• **WORK REQUEST**:
Repeat each record that follows, keeping it identical.

==== SOURCE DATA

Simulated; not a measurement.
{"formula": "W3Fe3N", "space_group": "Fd-3m", "property": "Bader charges", "method": {"name": "r²SCAN, with Bader's analysis of the density", "program": "our DFT code", "known_error": "In our tests on over 100 crystals, our DFT code's and VASP's mean charges of an element differed by 0.01 e in the median, and by about 0.3 e at most, in perchlorates, where our DFT code's match a calculation with all the electrons."}, "notes": ["A Bader charge is not an oxidation state: in a salt it's usually smaller, and in an alloy it also counts how the atoms share the space.", "Our own script averages the atoms' charges, and gives any maximum of the density on a bond between two like atoms of a non-metal or metalloid to those atoms.", "Electrons between the atoms, as in an electride, count as an atom's unless the density has a maximum there.", "The values leave out spin–orbit coupling.", "The remaining notes are on the crystal's structure and ground state.", "r²SCAN can give a metal moments that are too large, or that the real one lacks, and can choose the wrong order.", "r²SCAN puts the magnetic metals Cr, Fe and Co too low in energy beside many of their compounds, so this crystal's energy above the hull may be too high."], "values": {"mean_charges_e": {"W": 0.61, "Fe": -0.05, "N": -1.69}, "mean_basin_volumes_Å3": {"W": 14.9, "Fe": 10.9, "N": 8.7}}, "structure": {"origin_choice": 2, "cell": {"a": 11.128}, "sites": [["W", "48f", 0.4282, 0.125, 0.125], ["Fe", "16c", 0, 0, 0], ["Fe", "32e", 0.2069, 0.2069, 0.2069], ["N", "16d", 0.5, 0.5, 0.5]], "relaxed_in": "r²SCAN", "starting_structure": "a calculated one from the Materials Project"}, "ground_state": {"method": "r²SCAN", "program": "our DFT code", "energy_above_hull_meV_per_atom": 92, "magnetic_order": "ferromagnetic"}, "run_times": {"this_property": ["Our DFT code, r²SCAN single point with Bader charges (28 atoms, 7×7×7 k-mesh, spin-polarised): 58 s on 16 vCPUs (AMD EPYC)."]}}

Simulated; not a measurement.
{"formula": "RhPdAl4", "space_group": "C2/m", "property": "plasma frequency and Fermi velocity", "method": {"name": "r²SCAN", "program": "The DFT code and BoltzTraP2 26.3.1", "known_error": "In our tests on 28 metals, its plasma frequencies missed the measured ones by 13% in the median and were mostly too high, most of all in the magnets Fe and FeSn, at 1.7 and 2.6 times the measured."}, "notes": ["BoltzTraP2 interpolated the bands from 614 irreducible k-points. The sums over the Fermi surface are at 300 K, without spin–orbit coupling. The plasma frequency is Drude's, unscreened. All electrons are taken to have one mean free path λ, which isn't calculated. Correlations that make electrons heavier are left out."], "structure": {"cell": {"a": 8.893, "b": 3.067, "c": 6.821, "beta": 112.51}, "sites": [["Rh", "2a", 0, 0, 0], ["Pd", "2c", 0, 0, 0.5], ["Al", "4i", 0.3398, 0, 0.1649], ["Al", "4i", 0.3384, 0, 0.6742]], "relaxed_in": "r²SCAN", "starting_structure": "a calculated one from the Alexandria database"}, "values": {"plasma_frequency_eV": 4.33, "rms_fermi_velocity_1e5_m_per_s": 7.94, "resistivity_times_mean_free_path_1e-16_ohm_m2": 22.1, "lowest_plasma_frequency_eV": 3.25, "highest_plasma_frequency_eV": 5.16, "resistivity_times_mean_free_path_along_best_axis_1e-16_ohm_m2": 17.0, "resistivity_times_mean_free_path_along_worst_axis_1e-16_ohm_m2": 35.7}, "ground_state": {"method": "r²SCAN", "program": "dft", "energy_above_hull_meV_per_atom": 73, "magnetic_order": "none"}, "notes_on_the_results": {"notes": ["The plasma frequency is 5.16 eV at 12° from c, 4.35 along b and 3.25 at 12° from the normal to the bc plane, with a root mean square of 4.33. On their own k-mesh, these sums have 0.16 states per eV and atom at the Fermi level.", "The resistivity times λ is 17.0 × 10⁻¹⁶ Ω m² at 12° from c, 20.5 along b and 35.7 at 12° from the normal to the bc plane, with a harmonic mean of 22.1."]}, "run_times": {"this_property": ["r²SCAN single point with band energies (6 atoms, 540 k-points, bands at 238 k-points): 15 s on 4 vCPUs (AMD EPYC).", "r²SCAN single point with band energies, 2 runs (6 atoms, 540 k-points): 7 s (bands at 614 k-points) and 7 s (bands at 320 k-points) on 16 vCPUs (AMD EPYC).", "BoltzTraP2, band interpolation and Boltzmann transport, 2 runs (6 atoms, 3 bands): 8 s (238 irreducible k-points) and 8 s (614 irreducible k-points) on 4 vCPUs (AMD EPYC).", "Together these used 5.8 vCPU-minutes."]}}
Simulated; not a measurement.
{"formula": "Nb4FeNi", "space_group": "P4/mcc", "property": "Bader charges", "method": {"name": "r²SCAN, with Bader's analysis of the density", "program": "our DFT code", "known_error": "In our tests on over 100 crystals, our DFT code's and VASP's mean charges of an element differed by 0.01 e in the median, and by about 0.3 e at most, in perchlorates, where our DFT code's match a calculation with all the electrons."}, "notes": ["A Bader charge is not an oxidation state: in a salt it's usually smaller, and in an alloy it also counts how the atoms share the space.", "Our own script averages the atoms' charges, and gives any maximum of the density on a bond between two like atoms of a non-metal or metalloid to those atoms.", "Electrons between the atoms, as in an electride, count as an atom's unless the density has a maximum there.", "The remaining notes are on the crystal's structure and ground state.", "r²SCAN puts the magnetic metals Cr, Fe and Co too low in energy beside many of their compounds, so one that has been made can seem unstable, most of all where that element is among its competing phases.", "r²SCAN can give a metal moments that are too large, or that the real one lacks, and can choose the wrong order."], "values": {"mean_charges_e": {"Nb": 0.55, "Fe": -1.05, "Ni": -1.17}, "mean_basin_volumes_Å3": {"Nb": 16.3, "Fe": 14.6, "Ni": 14.5}}, "structure": {"cell": {"a": 6.198, "c": 4.914}, "sites": [["Nb", "8m", 0.1591, 0.3409, 0], ["Fe", "2a", 0, 0, 0.25], ["Ni", "2c", 0.5, 0.5, 0.25]], "relaxed_in": "r²SCAN", "starting_structure": "a calculated one from the Alexandria database"}, "ground_state": {"method": "r²SCAN", "program": "our DFT code", "energy_above_hull_meV_per_atom": 34, "magnetic_order": "ferromagnetic"}, "run_times": {"this_property": ["Our DFT code, r²SCAN single point with Bader charges (12 atoms, 448 k-points, spin-polarised): 35 s on 16 vCPUs (AMD EPYC)."]}}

========

• **OUTPUT OF THE EXERCISE**:
Simulated; not a measurement.
{"formula": "W3Fe3N", "space_group": "Fd-3m", "property": "Bader charges", "method": {"name": "r²SCAN, with Bader's analysis of the density", "program": "our DFT code", "known_error": "In our tests on over 100 crystals, our DFT code's and VASP's mean charges of an element differed by 0.01 e in the median, and by about 0.3 e at most, in perchlorates, where our DFT code's match a calculation with all the electrons."}, "notes": ["A Bader charge is not an oxidation state: in a salt it's usually smaller, and in an alloy it also counts how the atoms share the space.", "Our own script averages the atoms' charges, and gives any maximum of the density on a bond between two like atoms of a non-metal or metalloid to those atoms.", "Electrons between the atoms, as in an electride, count as an atom's unless the density has a maximum there.", "The values leave out spin–orbit coupling.", "The remaining notes are on the crystal's structure and ground state.", "r²SCAN can give a metal moments that are too large, or that the real one lacks, and can choose the wrong order.", "r²SCAN puts the magnetic metals Cr, Fe and Co too low in energy beside many of their compounds, so this crystal's energy above the hull may be too high."], "values": {"mean_charges_e": {"W": 0.61, "Fe": -0.05, "N": -1.69}, "mean_basin_volumes_Å3": {"W": 14.9, "Fe": 10.9, "N": 8.7}}, "structure": {"origin_choice": 2, "cell": {"a": 11.128}, "sites": [["W", "48f", 0.4282, 0.125, 0.125], ["Fe", "16c", 0, 0, 0], ["Fe", "32e", 0.2069, 0.2069, 0.2069], ["N", "16d", 0.5, 0.5, 0.5]], "relaxed_in": "r²SCAN", "starting_structure": "a calculated one from the Materials Project"}, "ground_state": {"method": "r²SCAN", "program": "our DFT code", "energy_above_hull_meV_per_atom": 92, "magnetic_order": "ferromagnetic"}, "run_times": {"this_property": ["Our DFT code, r²SCAN single point with Bader charges (28 atoms, 7×7×7 k-mesh, spin-polarised): 58 s on 16 vCPUs (AMD EPYC)."]}}

Simulated; not a measurement.
{"formula": "RhPdAl4", "space_group": "C2/m", "property": "plasma frequency and Fermi velocity", "method": {"name": "r²SCAN", "program": "The DFT code and BoltzTraP2 26.3.1", "known_error": "In our tests on 28 metals, its plasma frequencies missed the measured ones by 13% in the median and were mostly too high, most of all in the magnets Fe and FeSn, at 1.7 and 2.6 times the measured."}, "notes": ["BoltzTraP2 interpolated the bands from 614 irreducible k-points. The sums over the Fermi surface are at 300 K, without spin–orbit coupling. The plasma frequency is Drude's, unscreened. All electrons are taken to have one mean free path λ, which isn't calculated. Correlations that make electrons heavier are left out."], "structure": {"cell": {"a": 8.893, "b": 3.067, "c": 6.821, "beta": 112.51}, "sites": [["Rh", "2a", 0, 0, 0], ["Pd", "2c", 0, 0, 0.5], ["Al", "4i", 0.3398, 0, 0.1649], ["Al", "4i", 0.3384, 0, 0.6742]], "relaxed_in": "r²SCAN", "starting_structure": "a calculated one from the Alexandria database"}, "values": {"plasma_frequency_eV": 4.33, "rms_fermi_velocity_1e5_m_per_s": 7.94, "resistivity_times_mean_free_path_1e-16_ohm_m2": 22.1, "lowest_plasma_frequency_eV": 3.25, "highest_plasma_frequency_eV": 5.16, "resistivity_times_mean_free_path_along_best_axis_1e-16_ohm_m2": 17.0, "resistivity_times_mean_free_path_along_worst_axis_1e-16_ohm_m2": 35.7}, "ground_state": {"method": "r²SCAN", "program": "dft", "energy_above_hull_meV_per_atom": 73, "magnetic_order": "none"}, "notes_on_the_results": {"notes": ["The plasma frequency is 5.16 eV at 12° from c, 4.35 along b and 3.25 at 12° from the normal to the bc plane, with a root mean square of 4.33. On their own k-mesh, these sums have 0.16 states per eV and atom at the Fermi level.", "The resistivity times λ is 17.0 × 10⁻¹⁶ Ω m² at 12° from c, 20.5 along b and 35.7 at 12° from the normal to the bc plane, with a harmonic mean of 22.1."]}, "run_times": {"this_property": ["r²SCAN single point with band energies (6 atoms, 540 k-points, bands at 238 k-points): 15 s on 4 vCPUs (AMD EPYC).", "r²SCAN single point with band energies, 2 runs (6 atoms, 540 k-points): 7 s (bands at 614 k-points) and 7 s (bands at 320 k-points) on 16 vCPUs (AMD EPYC).", "BoltzTraP2, band interpolation and Boltzmann transport, 2 runs (6 atoms, 3 bands): 8 s (238 irreducible k-points) and 8 s (614 irreducible k-points) on 4 vCPUs (AMD EPYC).", "Together these used 5.8 vCPU-minutes."]}}
Simulated; not a measurement.
{"formula": "Nb4FeNi", "space_group": "P4/mcc", "property": "Bader charges", "method": {"name": "r²SCAN, with Bader's analysis of the density", "program": "our DFT code", "known_error": "In our tests on over 100 crystals, our DFT code's and VASP's mean charges of an element differed by 0.01 e in the median, and by about 0.3 e at most, in perchlorates, where our DFT code's match a calculation with all the electrons."}, "notes": ["A Bader charge is not an oxidation state: in a salt it's usually smaller, and in an alloy it also counts how the atoms share the space.", "Our own script averages the atoms' charges, and gives any maximum of the density on a bond between two like atoms of a non-metal or metalloid to those atoms.", "Electrons between the atoms, as in an electride, count as an atom's unless the density has a maximum there.", "The remaining notes are on the crystal's structure and ground state.", "r²SCAN puts the magnetic metals Cr, Fe and Co too low in energy beside many of their compounds, so one that has been made can seem unstable, most of all where that element is among its competing phases.", "r²SCAN can give a metal moments that are too large, or that the real one lacks, and can choose the wrong order."], "values": {"mean_charges_e": {"Nb": 0.55, "Fe": -1.05, "Ni": -1.17}, "mean_basin_volumes_Å3": {"Nb": 16.3, "Fe": 14.6, "Ni": 14.5}}, "structure": {"cell": {"a": 6.198, "c": 4.914}, "sites": [["Nb", "8m", 0.1591, 0.3409, 0], ["Fe", "2a", 0, 0, 0.25], ["Ni", "2c", 0.5, 0.5, 0.25]], "relaxed_in": "r²SCAN", "starting_structure": "a calculated one from the Alexandria database"}, "ground_state": {"method": "r²SCAN", "program": "our DFT code", "energy_above_hull_meV_per_atom": 34, "magnetic_order": "ferromagnetic"}, "run_times": {"this_property": ["Our DFT code, r²SCAN single point with Bader charges (12 atoms, 448 k-points, spin-polarised): 35 s on 16 vCPUs (AMD EPYC)."]}}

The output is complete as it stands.